TASK GOAL:
Return exactly the lines of the records below, starting at the line that contains "Ru3Ni (Immm), at" and ending at the line that contains "YSc<sub>2</sub>N<sub>3</sub> (Immm), +1%", with both of those lines kept.

INFORMATION GIVEN:
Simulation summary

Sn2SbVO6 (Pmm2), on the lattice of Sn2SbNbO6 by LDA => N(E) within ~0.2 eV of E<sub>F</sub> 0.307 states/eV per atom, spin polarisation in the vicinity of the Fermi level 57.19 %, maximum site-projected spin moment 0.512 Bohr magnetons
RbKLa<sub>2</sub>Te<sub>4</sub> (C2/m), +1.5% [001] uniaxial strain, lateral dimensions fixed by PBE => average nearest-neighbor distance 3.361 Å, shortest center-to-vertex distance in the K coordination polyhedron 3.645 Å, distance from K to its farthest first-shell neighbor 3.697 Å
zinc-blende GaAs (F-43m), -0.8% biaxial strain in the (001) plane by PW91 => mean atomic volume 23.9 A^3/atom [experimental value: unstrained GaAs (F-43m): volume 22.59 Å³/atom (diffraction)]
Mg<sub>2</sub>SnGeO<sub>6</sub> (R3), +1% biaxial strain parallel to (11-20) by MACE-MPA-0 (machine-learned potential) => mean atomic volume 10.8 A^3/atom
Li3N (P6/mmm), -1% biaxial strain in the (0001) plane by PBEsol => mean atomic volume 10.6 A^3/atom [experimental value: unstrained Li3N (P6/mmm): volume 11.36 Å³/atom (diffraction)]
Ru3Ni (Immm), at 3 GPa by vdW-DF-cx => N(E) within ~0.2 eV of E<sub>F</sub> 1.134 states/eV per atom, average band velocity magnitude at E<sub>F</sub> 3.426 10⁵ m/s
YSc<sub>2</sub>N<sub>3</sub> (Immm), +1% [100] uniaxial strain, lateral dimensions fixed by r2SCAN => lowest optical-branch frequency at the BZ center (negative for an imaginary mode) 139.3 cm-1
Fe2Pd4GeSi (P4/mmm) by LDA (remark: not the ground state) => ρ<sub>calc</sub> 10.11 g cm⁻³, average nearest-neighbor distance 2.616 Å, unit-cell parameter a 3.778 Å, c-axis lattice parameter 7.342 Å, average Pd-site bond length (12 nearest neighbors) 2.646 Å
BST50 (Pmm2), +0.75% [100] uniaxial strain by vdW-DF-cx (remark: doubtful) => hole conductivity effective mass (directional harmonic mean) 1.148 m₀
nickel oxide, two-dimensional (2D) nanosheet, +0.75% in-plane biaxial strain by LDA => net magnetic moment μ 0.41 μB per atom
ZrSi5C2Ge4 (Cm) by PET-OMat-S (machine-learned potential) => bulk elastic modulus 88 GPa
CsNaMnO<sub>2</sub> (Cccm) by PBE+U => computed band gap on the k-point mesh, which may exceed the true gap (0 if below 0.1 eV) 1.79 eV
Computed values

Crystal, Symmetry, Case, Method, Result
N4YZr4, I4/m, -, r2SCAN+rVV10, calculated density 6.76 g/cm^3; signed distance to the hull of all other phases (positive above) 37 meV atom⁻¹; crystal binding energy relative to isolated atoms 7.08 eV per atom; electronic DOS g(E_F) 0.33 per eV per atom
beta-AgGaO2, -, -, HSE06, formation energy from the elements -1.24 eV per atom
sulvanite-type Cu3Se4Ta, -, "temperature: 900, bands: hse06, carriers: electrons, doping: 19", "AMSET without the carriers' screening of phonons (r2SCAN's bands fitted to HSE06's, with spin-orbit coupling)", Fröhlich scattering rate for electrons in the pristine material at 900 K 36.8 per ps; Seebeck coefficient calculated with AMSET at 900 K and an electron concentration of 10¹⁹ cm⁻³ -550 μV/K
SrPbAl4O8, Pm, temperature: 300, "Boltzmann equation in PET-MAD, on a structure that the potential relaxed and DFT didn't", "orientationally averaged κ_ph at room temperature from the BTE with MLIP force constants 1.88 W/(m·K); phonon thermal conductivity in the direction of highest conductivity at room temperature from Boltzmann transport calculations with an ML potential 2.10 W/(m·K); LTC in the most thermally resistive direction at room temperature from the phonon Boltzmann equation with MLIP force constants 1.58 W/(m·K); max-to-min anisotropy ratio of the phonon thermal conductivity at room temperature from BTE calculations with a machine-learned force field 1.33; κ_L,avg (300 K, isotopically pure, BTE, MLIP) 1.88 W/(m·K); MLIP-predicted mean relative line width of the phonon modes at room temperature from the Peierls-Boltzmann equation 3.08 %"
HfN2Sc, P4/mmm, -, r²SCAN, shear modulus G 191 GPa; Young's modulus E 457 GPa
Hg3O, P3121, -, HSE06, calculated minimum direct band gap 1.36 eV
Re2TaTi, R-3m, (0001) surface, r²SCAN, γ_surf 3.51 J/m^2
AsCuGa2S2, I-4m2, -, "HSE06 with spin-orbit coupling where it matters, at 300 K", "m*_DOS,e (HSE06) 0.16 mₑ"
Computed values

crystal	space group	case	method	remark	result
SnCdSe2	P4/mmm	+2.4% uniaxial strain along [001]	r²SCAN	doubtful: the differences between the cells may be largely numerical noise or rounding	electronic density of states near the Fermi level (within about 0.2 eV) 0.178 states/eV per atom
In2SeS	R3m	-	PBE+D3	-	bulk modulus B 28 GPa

RESPONSE TO THIS EXERCISE:
Ru3Ni (Immm), at 3 GPa by vdW-DF-cx => N(E) within ~0.2 eV of E<sub>F</sub> 1.134 states/eV per atom, average band velocity magnitude at E<sub>F</sub> 3.426 10⁵ m/s
YSc<sub>2</sub>N<sub>3</sub> (Immm), +1% [100] uniaxial strain, lateral dimensions fixed by r2SCAN => lowest optical-branch frequency at the BZ center (negative for an imaginary mode) 139.3 cm-1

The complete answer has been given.